Growing Interest in Alternatives to Traditional Grading

In recent years, the increased emphasis on self‐assessment and peer review has opened up alternative methods for grading student writing such as portfolios or contract grading. Portfolios make it possible for students to demonstrate improvement from draft to draft, allowing for grading criteria that can include effort and growth of metacognitive practice of revision strategies. Contract grading goes further in that it can reward time on task in innovative ways, as explained in Asao Inoue's influential Labor‐Based Grading Contracts: Building Equity and Inclusion in the Compassionate Writing Classroom (2019). Motivated by a desire to be equitable to his diverse students, Dan has experimented with alternative forms of grading and currently uses both portfolios and contract grading in his own classrooms. In the third edition we devote a new chapter ( chapter 16) to these alternatives to traditional grading.

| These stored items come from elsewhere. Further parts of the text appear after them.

We ran HSE06@PBE on B1 Cs1 Se3 (P2_1/c, #14) (-3% uniaxial strain along [010]) and found that its theoretical energy band gap is 2.6 eV.

When Co1 Ge1 Pt1 Si1 (P2_1, #4) is calculated with LDA (remark: doubtful: it includes the strain energy of another functional's geometry), the formation enthalpy is -0.4 eV per atom.

We ran r2SCAN+rVV10 on Co2 Mo1 Si2 Ti1 (Pmn2_1, #31) and found that its formation enthalpy is -0.7 eV per atom.

We ran MEAM (force field) on rock-salt NbC (Fm-3m) (-1.6% biaxial strain in the (001) plane) and found that its energy relative to the unstrained structure is 11.76 meV per atom and its mean in-plane stress (negative in compression) is -10.27 GPa.

We ran rev-vdW-DF2 on Al2 B4 N5 Sb1 (Amm2, #38) and found that its formation enthalpy is -0.4 eV per atom.

When N2 Ti1 Zr1 (P4/mmm, #123) (-0.5% uniaxial strain along [001]) is calculated with PBE, the cell parameter a is 3.150 Å, the c-axis length is 4.407 Å, the calculated density is 6.344 g/cm³, the avg. NN distance r_NN is 2.204 Å, the shortest Ti nearest-neighbour distance is 2.204 Å and the maximum first-shell Ti–neighbour separation r_max is 2.228 Å.

When O4 Y2 Zn1 (R3m, #160) (-1.5% biaxial strain in the (11-20) plane) is calculated with PBE, the m_e* is 0.39 m₀.

When As1 Cs2 Se1 Y1 (P-6m2, #187) (+0.8% uniaxial strain along [11-20]) is calculated with PBEsol, the lowest optical-branch frequency at the BZ center (negative for an imaginary mode) is -51.24 1/cm.

When monoclinic MnSb2S4 (C2/m) (+0.75% biaxial strain in the (001) plane) is calculated with r2SCAN+rVV10, the maximum first-shell Mn–neighbour separation r_max is 2.642 Å and the out-of-plane strain normal to (001) is -0.925 %.

When Al5 As3 P2 (R3m, #160) (+0.5% biaxial strain in the (0001) plane) is calculated with PBE+D3(BJ), the hole eff. mass (directional harmonic avg.) is 0.291 m₀, the energy relative to the unstrained structure is 0.585 meV per atom and the mean in-plane stress (negative in compression) is 0.856 GPa.

When PbSbAsO6 (P312) (+2% biaxial strain in the (0001) plane, other dimensions held) is calculated with WC, the energy relative to the unstrained structure is 11.95 meV per atom and the mean in-plane stress (negative in compression) is 6.552 GPa.

When Ag6 Si1 Zn1 (Pmm2, #25) (+0.75% biaxial strain in the (001) plane) is calculated with WC, the electronic density of states near the Fermi level (within about 0.2 eV) is 0.239 states/eV per atom, the energy relative to the unstrained structure is 0.941 meV per atom and the mean in-plane stress (negative in compression) is 1.237 GPa.

When LiFe6Ga4 (R-3m) (-4.5% biaxial strain in the (0001) plane) is calculated with MACE-MPA-0 (machine-learned potential), the atomic volume is 12 Å³ per atom.

We ran r2SCAN+D3(BJ) on 2Ha-tantalum diselenide and found that its calculated density is 8.418 g/cm³, its avg. NN distance r_NN is 2.593 Å, its cell parameter a is 3.449 Å, its c-axis length is 12.97 Å and its shortest interatomic distance involving Ta is 2.593 Å. Experiment gives TaSe2 (P63/mmc) a density of 8.66 g/cm³ (2H) and a = 3.437, c = 12.8 Å (powder XRD).

When Co1 Ga1 Na2 O4 (P-3m1, #164) is calculated with PBE, the cell parameter a is 2.975 Å, the c-axis length is 10.68 Å, the calculated density is 4.841 g/cm³, the avg. NN distance r_NN is 2.093 Å, the shortest Co nearest-neighbour distance is 1.968 Å and the maximum first-shell Co–neighbour separation r_max is 1.968 Å.

We ran PBE on BST50 (P4/mmm, #123) (+2.4% biaxial strain in the (100) plane) and found that its atomic volume is 13 Å³ per atom.

When In5AlP6 (Cm) (+3% uniaxial strain along [001]) is calculated with rVV10, the theoretical E_g^dir is 0.677 eV.

When hexagonal diamond silicon (+2.4% biaxial strain in the (0001) plane) is calculated with LDA, the lowest optical-branch frequency at the BZ center (negative for an imaginary mode) is 95.06 1/cm.

We ran TPSS on WSSe (P2/m) (on the lattice of CrSSe) and found that its electronic density of states near the Fermi level (within about 0.2 eV) is 0.317 states/eV per atom.

When BN (P-6m2) (+3% uniaxial strain along [11-20]) is calculated with GW (G₀W₀@PBE), the theoretical energy band gap is 5.8 eV. In the lab, unstrained BN (P-6m2) shows an optical gap of 6.04 eV (deep-UV cryogenic micro-photoluminescence of the exciton).

When AlBN2 (P3m1) (-3% uniaxial strain along [11-20]) is calculated with PBEsol+D3(BJ), the hole eff. mass (directional harmonic avg.) is 0.867 m₀, the energy relative to the unstrained structure is 9.284 meV per atom and the uniaxial stress (+ tensile, − compressive) is -12.48 GPa.

We ran PBEsol on an atomically thin sheet of tin telluride (+1.5% uniaxial strain in its plane, at right angles to a shortest lattice vector) and found that its avg. NN distance r_NN is 2.883 Å, its thickness between the outermost atoms is 3.127 Å, its shortest Sn nearest-neighbour distance is 2.883 Å, its maximum first-shell Sn–neighbour separation r_max is 3.185 Å and its in-plane transverse strain is -0.828 %.

When WVO4 (P-421m) is calculated with MACE-MPA-0 (machine-learned potential) (remark: doubtful: it relaxed to a cell whose proportions differ from the given one's by over 8%), the atomic volume is 12 Å³ per atom.

When FeBiI (Pmn21) (-1.5% uniaxial strain along [001]) is calculated with PBEsol, the maximum first-shell Bi–neighbour separation r_max is 2.661 Å.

Expanding Affordances of Classroom Technology and Social Media

Since the second edition was published in 2011 there has been rapid growth in instructional technology, cell phone apps, multimedia web platforms, and social media affordances. Here Dan's expertise has been crucial. At the time of his retirement from teaching, John was still collecting stapled copies of student papers and cursing the disappearance of opaque projectors. Luckily for the third edition, Dan is at home with classroom technology, social media, and the various places where pedagogy and technology intersect. Readers will appreciate Dan's contributions throughout in our updated references to technology ranging from clickers in the classroom to conducting small‐group discussions on Zoom.

What's New in the Third Edition?

Given this background on new scholarship and evolving teaching practices, we can now provide a succinct description of what is new in the third edition:

A new chapter ( chapter 11) on using self‐assessment, reflection, and peer review to promote revision. This new chapter reviews the scholarship on reflection and peer review and shows how instructors can shift some of the responsibility for responding to student writing from themselves onto students.

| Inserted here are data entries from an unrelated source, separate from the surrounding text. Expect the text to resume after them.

half-Heusler MgNiSb by r2SCAN with spin–orbit coupling (remark: not checked against measurements) → combined area of the spin-up and spin-down Fermi surfaces 28.5 Å⁻², v$_F$ (Fermi-surface average) 7.26 ×10⁵ m/s, electronic density of states at the Fermi energy, N(E$_F$) 0.473 states/(eV atom)
ligand redistribution Ni(CH2CHCH2)2(g) + AlCl3(g) → Ni(CH2CHCH2)Cl(g) + Al(CH2CHCH2)Cl2(g) by r2SCAN-D4//ωB97X-D3(BJ) (remark: not checked against measurements) → reaction enthalpy ΔH$_r$ (298 K) 123.8 kJ/mol
(111) face of TiN with a full O adlayer, one-third H-capped, occupying the positions of the missing next N layer, C atom (in C4H12N, which has no bond to the surface; bonded to 2 H, N and C) of reacted BuNH2 (turned into C4H12N (with H from the slab, with no bond to the surface)), coverage 1.08 per nm² by PBEsol ΔSCF on r2SCAN+rVV10 geometries (remark: its lab check passed, but had no case like this; an idealized termination; other products may be lower; a charge-transfer final state, so the main line may lie higher) → Fermi-referenced C 1s XPS binding energy calibrated to a single measured peak 287.97 eV
α-cristobalite SiO$_2$(101) slab bearing 4.9 fluorine atoms per square nanometer, recoil ejection of F from the surface, kick along the outward normal to the F atom, which has 1 F-Si bond to the surface and is outermost, 1.63 nm² cell at 0 K by HSE06 on r2SCAN geometries (remark: not checked against measurements) → neutral F removal energy at frozen geometry 6.93 eV
adsorbate-free CoSi$_2$(111) cut to expose an intact Si-Co-Si sandwich layer, Cl atom (bonded to In, and to Si of the surface; one of 2 alike) of intact adsorbed InCl3, coverage 0.91 per nm² by PBEsol ΔSCF on r2SCAN+rVV10 geometries (remark: not checked against measurements; at best metastable, as a reacted form is lower) → ΔBE(Cl 2p3/2) vs. Cl bonded to In in InCl$_3$(g) (adsorbate-free surface work function Φ added) -2.11 eV
wz-AlN:Ca,Zr with 8.33% Ca and 8.33% Zr as percentages of all cation sites, (0001) film at 0% biaxial strain, one quasi-random Al40Ca4Zr4N48 cell, single domain by LDA (remark: not checked against measurements) → elastic stiffness constant C$_{11}$ 321 GPa, elastic stiffness constant C$_{12}$ 143 GPa, elastic stiffness constant C$_{13}$ 123 GPa, elastic stiffness constant C$_{33}$ 274 GPa, elastic stiffness constant C$_{44}$ 95 GPa
amorphous gallium-zinc oxide (1:5 Ga:Zn), O atom (bonded to 4 Zn; 3.39 Å from the defect) at interstitial H (charge -1; as a hydroxyl; nearest metals Zn at 2.4 Å, Zn at 2.4 Å, Zn at 2.6 Å, Zn at 2.6 Å and Zn at 2.7 Å) by HSE06 on r2SCAN geometries (remark: such values missed their lab check; a learned potential made the glass; metals trap two of the electrons, and in HSE06 such forms are almost never as stable as charge +1; includes a lasting rearrangement of the glass) → ¹⁷O quadrupolar coupling constant C_Q 4.59 MHz
single In atom on freestanding graphene containing a C monovacancy at 6% biaxial tension by r2SCAN+rVV10 (remark: this method missed its lab check) → binding strength at the deepest site, measured from the isolated atom (positive if bound) 3.72 eV, relative energy of the permeation transition state (reference: isolated atom) -3.34 eV, relative energy of the deepest site (zero: In atom in its bulk) -1.08 eV, ΔE$_{TS}$ for passing through the sheet (ref. bulk In) -0.70 eV
tetragonal (P42/nmc) Hf0.5Zr0.5O2 with Gd on 6.25% of the cation sites, Sc on 6.25% of the cation sites and compensating vacancies on 3.12% of the O sites, stress-free, one quasi-random Hf14Zr14Gd2Sc2O62 cell by HSE (remark: the same calculation in r2SCAN+rVV10 missed its lab check; the tetragonal cell is distorted, and is tetragonal only on average) → mean strain-clamped static permittivity, electronic plus ionic 34.8, lowest principal static κ at fixed strain 21.7, intermediate principal low-frequency dielectric constant at constant strain, ionic plus electronic 33.2, maximum principal value of the clamped static dielectric tensor (constant strain) 49.5
gaseous n-C4F9, name: nonafluorobutyl radical by ωB97M-V//ωB97X-D3(BJ) → C 2p character of the excess-electron orbital in the relaxed anion 54 %, F 2p character of the excess-electron orbital in the relaxed anion 22 %, C 2s character of the excess-electron orbital in the relaxed anion 19 %, fraction of the excess-electron orbital not spanned by the occupied free-atom shells at the anion equilibrium geometry 6 %, rms radius of the added electron's orbital at the anion equilibrium geometry 1.4 Å
reaction Ti(CH3)2Cp2(g) + 7 AlH3(N(CH3)3)(g) → Al3Ti(s) + 2 AlCp(g) + 2 AlH2(CH3)(g) + 7 N(CH3)3(g) + 17/2 H2(g) by CCSD(T) with measured sublimation enthalpies and rev-vdW-DF2's formation energy of the solid → ΔH$_{rxn}$(298 K) 4.40 eV
ordinary In–O bond in the vicinity of the interface of amorphous Al$_2$O$_3$ on amorphous InGaZn$_4$O$_7$, 2.0 Å into the amorphous InGaZn4O7 from interface 2, total charge 0, reaction: among the atoms of In-O + HF, a step that breaks In-O, Zn-F, Zn-O, Zn-O, O-H and Al-O and forms In-F, Zn-O, Zn-O, Zn-F, O-Al, Al-O and O-H by r2SCAN+rVV10 (remark: one path at one site in one model; a more direct path may be much lower; not checked against measurements) → forward activation energy 0.43 eV, reverse reaction barrier 0.94 eV
a-Si$_3$N$_4$ with 4.3 NH$_2$/nm² and 4.3 NH/nm², SiH4 adsorbed, 1.16 nm² cell by ωB97M-V//r2SCAN+rVV10 (remark: not checked against measurements; one patch of a glass that a learned potential made; the slab has a lower form) → molecular ΔE$_{ads}$ (negative for binding) -0.42 eV
the gas-phase dissociative electron attachment e⁻ + SnHMe2 → SnHMe⁻ + CH3 by PBE0-D3(BJ)//ωB97X-D3(BJ) (remark: not checked against measurements) → E$_{th}$ (thermochemical, 0 K) 0.76 eV
gaseous WCl2Br⁺, triplet, cation of: bromodichlorotungsten by ωB97X-D3(BJ) (remark: a ground state's spin is unsure) → distance from central W to ligand Cl 2.169 Å, tungsten–bromine distance 2.323 Å, Br–W–Cl angle 114 deg, chlorine–tungsten–chlorine angle 131 deg
a-InGaZnO$_4$ obtained at a quenching rate of 3 K ps⁻¹, O atom (neighbours Zn at 1.94 Å (which has 4 O), In at 2.07 Å (6 O), In at 2.10 Å (6 O)), defect-free, quenched sample 3, 1 eV broadening, energy scale calibrated to ZnO's measured peak by r2SCAN with half a core hole (remark: not checked against measurements; a learned potential made the glass) → O K-edge σ$_{abs}$ at peak 1 of 5 0.87 Mb, oxygen K-edge photoabsorption cross section at peak 2 of 5 0.94 Mb, O K-edge absorption cross section at the 3rd of 5 peaks 0.96 Mb, O K-edge absorption cross section at the 4th of 5 peaks 0.42 Mb, O K-edge absorption cross section at the 5th of 5 peaks 0.43 Mb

A new chapter ( chapter 16) on alternatives to traditional grading. This chapter reviews long‐standing critiques of traditional grading in pedagogical scholarship and shows how portfolios and contract grading can be viable alternatives for overcoming inequities and increasing students' motivation, effort, and engagement.

A revised chapter 3on helping students think rhetorically. Influenced by insights from the teaching‐for‐transfer movement in first‐year composition, our revised chapter 3now covers genre in more detail and connects genres more fully to the concept of discourse community.

A revised chapter 4on formal writing assignments. Our revision focuses more heavily on placing formal assignments within authentic rhetorical contexts that include purpose, audience, and genre. It also emphasizes the wide range of genres (from academic/professional to personal/expressive) that are appropriate for formal assignments.

A revised and relocated chapter on grammar and sentence editing (now chapter 15, previously chapter 5). Our revised chapter now takes a consciously translingual approach to linguistic diversity and moves the chapter toward the end of the book. The chapter still emphasizes careful sentence editing, but in the context of the writer's purpose, audience, and genre.

A revised chapter 7on reading. Influenced by recent scholarship on the reading practices of disciplinary experts, our revised chapter focuses on reading mindfully across a range of reading purposes, which can vary depending on whether one's purpose is to formulate a deep response to a text (common in the humanities) or to advance mastery of content knowledge (common in the sciences and professional fields).